2.3.2 Custom functions to be run when a new language is detected
╌╌╌╌╌╌╌╌╌╌╌╌╌╌╌╌╌╌╌╌╌╌╌╌╌╌╌╌╌╌╌╌╌╌╌╌╌╌╌╌╌╌╌╌╌╌╌╌╌╌╌╌╌╌╌╌╌╌╌╌╌╌╌╌

  While changing the spell-checker’s dictionary is the main purpose of
  guess-language, there are other things that a user might want to do
  when a new language is detected, for instance, a user might want to
  change the input method.  Things like that can be easily achieved by
  adding custom functions to the hook
  `guess-language-after-detection-functions'.  Functions on this hook
  take three arguments:

  ━━━━━━━━━━━━━━━━━━━━━━━━━━━━━━━━━━━━━━━━━━━━━━━━━━━━━━━━━━━━━━━━━━━━━━━━━━━━━━━━━
   `LANG'       the language that was detected                                     
   `BEGINNING'  the beginning of the region in which the new language was detected 
   `END'        the end of the region                                              
  ━━━━━━━━━━━━━━━━━━━━━━━━━━━━━━━━━━━━━━━━━━━━━━━━━━━━━━━━━━━━━━━━━━━━━━━━━━━━━━━━━

  Template:

  ┌────
  │ (defun my-custom-function (lang beginning end)
  │   (do-something))
  │ 
  │ (add-hook 'guess-language-after-detection-functions #'my-custom-function)
  └────


2.4 Usage
─────────

  Activate `guess-language-mode' in the buffer in which you want to use
  it.  To activate it automatically in buffers containing text (as
  opposed to code), add guess-language mode to `text-mode-hook':

  ┌────
  │ (add-hook 'text-mode-hook (lambda () (guess-language-mode 1)))
  └────


2.4.1 Changing the voice used by the Festival text-to-speech system
╌╌╌╌╌╌╌╌╌╌╌╌╌╌╌╌╌╌╌╌╌╌╌╌╌╌╌╌╌╌╌╌╌╌╌╌╌╌╌╌╌╌╌╌╌╌╌╌╌╌╌╌╌╌╌╌╌╌╌╌╌╌╌╌╌╌╌

  The code snipped below illustrates how guess-language can be
  configured to automatically change the voice used by the
  text-to-speech engine [Festival] (install [festival.el] for this to
  work):

  ┌────
  │ (defun guess-language-switch-festival-function (lang beginning end)
  │   "Switch the voice used by festival.
  │ 
  │ LANG is the ISO 639-1 code of the language (as a
  │ symbol).  BEGINNING and END are the endpoints of the region in
  │ which LANG was detected but these are ignored."
  │   (when (and (featurep 'festival)
  │              (festivalp))
  │     (pcase lang
  │       ('en (festival-voice-english-female))
  │       ('de (festival-voice-german-female)))))
  │ 
  │ (add-hook 'guess-language-after-detection-functions #'guess-language-switch-festival-function)
  └────

  The `pcase' needs to be modified to use the voices that are installed
  on your system.  Refer to the documentation of Festival for details.

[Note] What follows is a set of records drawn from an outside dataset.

ML-r²SCAN predicts that BaNi6O17P4 (11-20) (space group R-3m) has a surface energy of 1.16 J/m².
ML-r2SCAN+rVV10 gives chalcopyrite zinc tin antimonide (2 1 3) a surface energy of 0.70 J/m².
ML-r²SCAN predicts that AlC3Mg2Mn4N6Rh8 (3 0 -1) (space group C2) has a surface energy of 1.54 J/m².
ML-RPBE predicts that the (112) surface of LaIrIn4 (space group Cmcm) has a surface energy of 0.67 J/m².
ML-r²SCAN gives Ca5P8 (0 1 0) (space group C2/m) a surface energy of 0.73 J/m².
ML-r²SCAN gives Bi20Hf9Ta3 (1 0 -1) (space group Pm) a surface energy of 0.52 J/m².
ML-r²SCAN gives Os2Sc6Sn (1 1 0) (space group Immm) a surface energy of 1.33 J/m².
ML-r²SCAN predicts that Sc3Y (21-30) (space group P6_3/mmc) has a surface energy of 1.25 J/m².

# A fitted model's guesses for materials that may not exist

Formula & Space group & Functional & Result \\
\hline
YIrZn & P-62m & ML-r²SCAN & volume-specific absorption cross-section σ_abs/V of a small sphere in H₂O (700–1350 nm) 4.36 μm²/μm³ \\
Sr2La2Mg & I4/mmm, #139 & ML-r²SCAN & ħω of the lowest plasmon 9.1 eV \\
Ac2TiNbBi4Te6 & I-43m & ML-r2SCAN+rVV10 & elastic modulus c44 23.2 GPa \\
cubic Laves phase MgCu2(111) on top of cubic Ge(111) & - & ML-r2SCAN+rVV10 & interface dipole (ID) -0.40 eV \\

Estimates, from a fitted model

For each compound: ML-estimated band gap [eV]; ML-estimated static dielectric constant ε_s
Ba0.05Sr0.95Cu2O2 is 3.3 13.0
Br3 H2 O9 Rb1 [#1] is 5.1 6.8
Hg1 K2 Se2 is 2.4 8.8
Al0.08In0.92P is 1.6 12.3
Au1 Br4 Pd1 is 1.4 7.3
Na1 Nd1 O6 S2 [#62] is 5.7 9.0
In0.55Ga0.45As is 0.74 14.2
CsYb0.92Cr0.08ZnS3 is 2.4 10.4
K2C0.5N1.5O4 is 4.0 4.83
Ca0.92Sr0.08CdO2 is 3.6 16.0
Se2 Si1 Sr2 Te2 is 1.9 11.5
Os2SeI2O11 is 2.2 11.3
Tl2SnAs2PdSe8 is 1.1 30.7
Bi1 Ga1 Se3 is 1.3 25.0
Ca3 Cl2 Ni2 O4 is 2.3 10.3
Na3BiV2O8 [P21/c] is 2.7 12.7
Ca2 Eu1 O6 Ta1 is 3.4 26.5
Cd2Cl8Cs2Pd is 2.5 6.5
Er0.8Eu0.2Cl3 is 3.9 6.5
CsTi0.23W1.77O6 is 3.3 24.9
Sr4Pd0.98Hg0.02O6 is 2.0 13.2
KNa2P2.2As0.8O9 is 5.6 6.8
Ag1 Cl7 Eu2 is 2.9 8.1
H2 Na1 O4 V1 is 3.3 6.7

formula  space group  case  theory  remark  result
Cu4Cr3P  Pm  -  ML-r²SCAN  -  predicted band gap 0.00 eV
CaSn0.75Ti0.25O3/PbSnO3 heterostructure on a (001) YSc0.25In0.75O3 substrate  -  -  an ML model of a dielectric-dependent hybrid+SOC  this method failed a lab check  valence band offset Ev(CaSn0.75Ti0.25O3) − Ev(PbSnO3) -1.03 eV
LaCu3O4  Pm-3n  (110) surface  ML-RPBE  -  ΔE_ads(OH) at the RPBE level 0.52 eV
Ba2As  No. 164  -  ML-r²SCAN+rVV10  -  shear elastic modulus 4.87 GPa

{"formula": "Sc3MgCu4", "sg": "Im-3m", "case": "(100) surface", "xc": "ML-r²SCAN", "adsorption energy of H by r2SCAN [eV]": -0.91}
{"formula": "NiFe2Al", "sg": "P4/mmm, tetragonal", "case": "(1 1 2) surface plane", "xc": "ML-r²SCAN", "adsorption energy of S by r2SCAN [eV]": -2.29}
{"formula": "TiWNi6", "sg": "P4/mmm, tetragonal", "case": "(1 1 2) surface plane", "xc": "ML-RPBE", "adsorption energy of O by RPBE [eV]": -1.17}
{"formula": "Sc5Ta3N8", "sg": "R-3m, rhombohedral", "case": "(0001) surface plane", "xc": "ML-RPBE", "adsorption energy of O by RPBE [eV]": -1.88}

[Festival] <http://www.cstr.ed.ac.uk/projects/festival/>

[festival.el] <https://www.emacswiki.org/emacs/festival.el>


2.4.2 Changing the language of Synosaurus
╌╌╌╌╌╌╌╌╌╌╌╌╌╌╌╌╌╌╌╌╌╌╌╌╌╌╌╌╌╌╌╌╌╌╌╌╌╌╌╌╌

  [Synosaurus] is an Emacs package providing access to a German or
  English thesaurus.  Using the code below the language of the thesaurus
  is automatically changed to the language of the current paragraph.
  Refer to the documentation of Synosaurus for details.

  ┌────
  │ (defun guess-language-switch-synosaurus (lang beginning end)
  │   "Switch the thesaurus language.
  │ 
  │ LANG is the ISO 639-1 code of the language (as a
  │ symbol).  BEGINNING and END are the endpoints of the region in
  │ which LANG was detected.  These are ignored."
  │   (when (featurep 'synosaurus)
  │     (pcase lang
  │       ('en (setq synosaurus-backend 'synosaurus-backend-wordnet))
  │       ('de (setq synosaurus-backend 'synosaurus-backend-openthesaurus)))))
  │ 
  │ (add-hook 'guess-language-after-detection-functions #'guess-language-switch-synosaurus)
  └────


[Synosaurus] <https://github.com/hpdeifel/synosaurus>


2.5 Notes
─────────

  • Support for Latin Serbian is based on trigrams transliterated from
    Cyrillic Serbian.  Since some Cyrillic trigrams transliterate to
    4-grams in Latin, we truncated those but as a result have two
    duplicates, "e n" and "ra ".  Not ideal but the results are probably
    still robust enough.  Nonetheless, it would be good if someone could
    compute proper Latin trigrams one day.